Mutual fund

An insurance company that brings in funds by selling its stock to the public. This money is then invested in other securities, and the value of the mutual fund changes based on the value of the investments in the portfolio. There can be two kinds: an open-end mutual fund, in which shares can be sold at any point, and closed-end, in which only the amount of shares originally authorized may be sold.

Mutual insurance company

A cooperative insurance company organized and owned by its insureds.
***
US: An insurance company in which the ownership and control is vested in the policyholders and a portion of surplus earnings may return to policyholders in the form of dividends. No capital stock exists.
***
UK: An insurance company owned by its policyholders, i.e. having no shareholders, formed by deed of settlement or registered as a company limited by guarantee. Funds are raised by premiums. The profits in life companies being shared among the policyholders usually as higher life insurance bonuses. An additional levy or call is imposed to meet losses if premium contributions are insufficient. Mutuals may be established for any class of business or they may be limited to members of a particular trade. Some former mutuals are now registered companies. Mutuals are often best known through Protection and Indemnity Clubs but are also found as the providers of professional indemnity cover for their members.
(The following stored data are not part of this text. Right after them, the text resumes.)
Calculated properties

At the r2SCAN + spin-orbit coupling level, holes in the valence band of ordered In0.25Al0.75As (P-43m, No. 215) shows a 300 K Seebeck coefficient when doped to 1e+18 carriers per cubic centimeter of 512 μV K⁻¹, a 300 K Seebeck coefficient when doped to 1e+19 carriers per cubic centimeter of 317 μV K⁻¹, a 300 K Seebeck coefficient when doped to 1e+20 carriers per cubic centimeter of 146 μV K⁻¹ and a 300 K Seebeck coefficient when doped to 1e+21 carriers per cubic centimeter of 51 μV K⁻¹.

According to r2SCAN + spin-orbit coupling, holes in the valence band of Zr3PbO4F6 (Fm-3m, No. 225) has a 300 K Seebeck coefficient when doped to 1e+18 carriers per cubic centimeter of 478 μV K⁻¹, a 300 K Seebeck coefficient when doped to 1e+19 carriers per cubic centimeter of 283 μV K⁻¹, a 300 K Seebeck coefficient when doped to 1e+20 carriers per cubic centimeter of 108 μV K⁻¹ and a 300 K Seebeck coefficient when doped to 1e+21 carriers per cubic centimeter of 27 μV K⁻¹.

At the HSE06 + spin-orbit coupling level, holes in the valence band of Zr2BaF10 (C2/c, No. 15) (remark: The holes are so heavy that they may hop rather than move in bands, which the calculation assumes) shows a 300 K Seebeck coefficient when doped to 1e+18 carriers per cubic centimeter of 770 μV K⁻¹, a 300 K Seebeck coefficient when doped to 1e+19 carriers per cubic centimeter of 572 μV K⁻¹, a 300 K Seebeck coefficient when doped to 1e+20 carriers per cubic centimeter of 373 μV K⁻¹ and a 300 K Seebeck coefficient when doped to 1e+21 carriers per cubic centimeter of 170 μV K⁻¹.

At the HSE06 + spin-orbit coupling level, holes in the valence band of SrNaP (P-62m, No. 189) shows a 300 K Seebeck coefficient when doped to 1e+18 carriers per cubic centimeter of 440 μV K⁻¹, a 300 K Seebeck coefficient when doped to 1e+19 carriers per cubic centimeter of 247 μV K⁻¹, a 300 K Seebeck coefficient when doped to 1e+20 carriers per cubic centimeter of 89 μV K⁻¹ and a 300 K Seebeck coefficient when doped to 1e+21 carriers per cubic centimeter of 82 μV K⁻¹.

According to r2SCAN + spin-orbit coupling, holes in Mg2ZrO4 (C2/m) has a 300 K Seebeck coefficient when doped to 1e+18 carriers per cubic centimeter of 576 μV K⁻¹, a 300 K Seebeck coefficient when doped to 1e+19 carriers per cubic centimeter of 379 μV K⁻¹, a 300 K Seebeck coefficient when doped to 1e+20 carriers per cubic centimeter of 195 μV K⁻¹ and a 300 K Seebeck coefficient when doped to 1e+21 carriers per cubic centimeter of 91 μV K⁻¹.

At the r2SCAN + spin-orbit coupling level, conduction-band electrons in LaAs2P (Pm, No. 6) (remark: The undoped crystal's own electrons and holes change the coefficient by 10 μV/K or more up to 10¹⁹ per cm³ at 300 K, up to 10²⁰ at 600 K and up to 10²⁰ at 900 K, and the second set's often at heavier doping and lower temperature too. Those values hang on the overlap, and on giving electrons and holes the same relaxation time. r2SCAN can close a real gap. HSE06 gives these bands no gap) shows a 300 K Seebeck coefficient when doped to 1e+18 carriers per cubic centimeter of -23 μV K⁻¹, a 300 K Seebeck coefficient when doped to 1e+19 carriers per cubic centimeter of -84 μV K⁻¹ and a 300 K Seebeck coefficient when doped to 1e+20 carriers per cubic centimeter of -47 μV K⁻¹.

According to r2SCAN + spin-orbit coupling, conduction-band electrons in SnHgCuAgS4 (I-4, No. 82) (remark: The undoped crystal's own electrons and holes change the coefficient by 10 μV/K or more up to 10¹⁸ per cm³ at 300 K, up to 10¹⁹ at 600 K and up to 10¹⁹ at 900 K, and the second set's often at heavier doping and lower temperature too. Those values hang on the gap, and on giving electrons and holes the same relaxation time. r2SCAN usually makes a gap too narrow. HSE06 gives these bands a gap of 0.72 eV) has a 300 K Seebeck coefficient when doped to 1e+18 carriers per cubic centimeter of -85 μV K⁻¹ and a 300 K Seebeck coefficient when doped to 1e+19 carriers per cubic centimeter of -59 μV K⁻¹.

At the HSE06 + spin-orbit coupling level, conduction-band electrons in AlAuS2 (P63/mmc, No. 194) shows a 300 K Seebeck coefficient when doped to 1e+18 carriers per cubic centimeter of -435 μV K⁻¹, a 300 K Seebeck coefficient when doped to 1e+19 carriers per cubic centimeter of -242 μV K⁻¹ and a 300 K Seebeck coefficient when doped to 1e+20 carriers per cubic centimeter of -84 μV K⁻¹.

At the HSE06 + spin-orbit coupling level, electrons in MgHg2Te3 (Cc) shows a 300 K Seebeck coefficient when doped to 1e+18 carriers per cubic centimeter of -176 μV K⁻¹ and a 300 K Seebeck coefficient when doped to 1e+19 carriers per cubic centimeter of -56 μV K⁻¹.

At the r2SCAN + spin-orbit coupling level, conduction-band electrons in BaP3 (C2/m, No. 12) (remark: The undoped crystal's own electrons and holes change the coefficient by 10 μV/K or more up to 10¹⁹ per cm³ at 900 K, and the second set's often at heavier doping and lower temperature too. Those values hang on the gap, and on giving electrons and holes the same relaxation time. r2SCAN usually makes a gap too narrow. HSE06 gives these bands a gap of 1.16 eV) shows a 300 K Seebeck coefficient when doped to 1e+18 carriers per cubic centimeter of -454 μV K⁻¹, a 300 K Seebeck coefficient when doped to 1e+19 carriers per cubic centimeter of -259 μV K⁻¹ and a 300 K Seebeck coefficient when doped to 1e+20 carriers per cubic centimeter of -88 μV K⁻¹.

At the r2SCAN + spin-orbit coupling level, conduction-band electrons in In3Bi3S8 (R-3m, No. 166) (remark: The undoped crystal's own electrons and holes change the coefficient by 10 μV/K or more up to 10²⁰ per cm³ at 300 K, up to 10²¹ at 600 K and up to 10²¹ at 900 K, and the second set's often at heavier doping and lower temperature too. Those values hang on the overlap, and on giving electrons and holes the same relaxation time. r2SCAN can close a real gap. HSE06 gives these bands no gap) shows a 300 K Seebeck coefficient when doped to 1e+18 carriers per cubic centimeter of -3 μV K⁻¹, a 300 K Seebeck coefficient when doped to 1e+19 carriers per cubic centimeter of -3 μV K⁻¹, a 300 K Seebeck coefficient when doped to 1e+20 carriers per cubic centimeter of -3 μV K⁻¹ and a 300 K Seebeck coefficient when doped to 1e+21 carriers per cubic centimeter of 0 μV K⁻¹.

According to HSE06 + spin-orbit coupling, conduction-band electrons in CdCu2SiSeS3 (Cm, No. 8) has a 300 K Seebeck coefficient when doped to 1e+18 carriers per cubic centimeter of -294 μV K⁻¹, a 300 K Seebeck coefficient when doped to 1e+19 carriers per cubic centimeter of -122 μV K⁻¹ and a 300 K Seebeck coefficient when doped to 1e+20 carriers per cubic centimeter of -32 μV K⁻¹.

According to HSE06 + spin-orbit coupling, conduction-band electrons in Ag5PO4F2 (Amm2, No. 38) has a 300 K Seebeck coefficient when doped to 1e+18 carriers per cubic centimeter of -393 μV K⁻¹, a 300 K Seebeck coefficient when doped to 1e+19 carriers per cubic centimeter of -203 μV K⁻¹ and a 300 K Seebeck coefficient when doped to 1e+20 carriers per cubic centimeter of -63 μV K⁻¹.

According to r2SCAN + spin-orbit coupling, electrons in CdZn2O3 (Cc) (remark: The undoped crystal's own electrons and holes change the coefficient by 10 μV/K or more up to 10¹⁸ per cm³ at 900 K, and the second set's often at heavier doping and lower temperature too. Those values hang on the gap, and on giving electrons and holes the same relaxation time. r2SCAN usually makes a gap too narrow. HSE06 gives these bands a gap of 1.72 eV) has a 300 K Seebeck coefficient when doped to 1e+18 carriers per cubic centimeter of -232 μV K⁻¹, a 300 K Seebeck coefficient when doped to 1e+19 carriers per cubic centimeter of -85 μV K⁻¹ and a 300 K Seebeck coefficient when doped to 1e+20 carriers per cubic centimeter of -27 μV K⁻¹.

At the HSE06 + spin-orbit coupling level, holes in the valence band of ZnHg2S3 (Cmc21, No. 36) shows a 300 K Seebeck coefficient when doped to 1e+18 carriers per cubic centimeter of 528 μV K⁻¹, a 300 K Seebeck coefficient when doped to 1e+19 carriers per cubic centimeter of 333 μV K⁻¹, a 300 K Seebeck coefficient when doped to 1e+20 carriers per cubic centimeter of 157 μV K⁻¹ and a 300 K Seebeck coefficient when doped to 1e+21 carriers per cubic centimeter of 55 μV K⁻¹.

According to r2SCAN + spin-orbit coupling, holes in the valence band of Cd2HgTe2Se (Cmc21, No. 36) (remark: The undoped crystal's own electrons and holes change the coefficient by 10 μV/K or more up to 10¹⁸ per cm³ at 600 K and up to 10¹⁹ at 900 K, and the second set's often at heavier doping and lower temperature too. Those values, of which some even have their sign reversed, hang on the gap, and on giving electrons and holes the same relaxation time. r2SCAN usually makes a gap too narrow. HSE06 gives these bands a gap of 0.78 eV) has a 300 K Seebeck coefficient when doped to 1e+18 carriers per cubic centimeter of 464 μV K⁻¹, a 300 K Seebeck coefficient when doped to 1e+19 carriers per cubic centimeter of 276 μV K⁻¹, a 300 K Seebeck coefficient when doped to 1e+20 carriers per cubic centimeter of 119 μV K⁻¹ and a 300 K Seebeck coefficient when doped to 1e+21 carriers per cubic centimeter of 32 μV K⁻¹.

See DEMUTUALISATION.

Mutual insurer

An incorporated insurer that does not have incorporated capital belonging to the policyholders. These companies do still provide the policyholders with dividends.
***
Insurer with no capital stock, owned by Policyholders. Earnings over and above payment of losses and operating expenses and reserves are the property of the Policyholders. There are two types of Mutual Insurance companies. A non-assessable mutual charges a fixed premium and the policyholders cannot be assessed further. Legal reserves and surplus are maintained to provide payment of all claims. Assessable mutual are companies that charge an initial fixed premium and, if that isn’t sufficient, might assess policyholders to meet losses in excess of the premiums that have been charged.

Mutual insurer policy

Coverage written by an insurer that does not have incorporated capital belonging to the policyholders, although it is an incorporated insurer.
***
Insurance issued by a mutual insurer. MW : Minimum Weight factor. Mysterious Disappearance : The vanishing of covered property that cannot be explained.

Mutuality of obligation

One of two irreducible minimum requirements before a contract of employment exists (Court of Appeal in Montgomery v. Johnson Underwood Ltd (2001) – an agency worker case) The Courts ruled that there must be an obligation on the employer to provide work and on the employee to accept it. One of the leading cases concerned waiters who worked at various catering functions. They did not work continually but would be telephoned and offered a particular job. The Court found that the employer did not have to offer them the work nor did they have to accept it. This meant they were not employees due to lack of mutuality of obligation. The second irreducible requirement is covered by the control test. See EMPLOYEE/EMPLOYER RELATIONSHIP.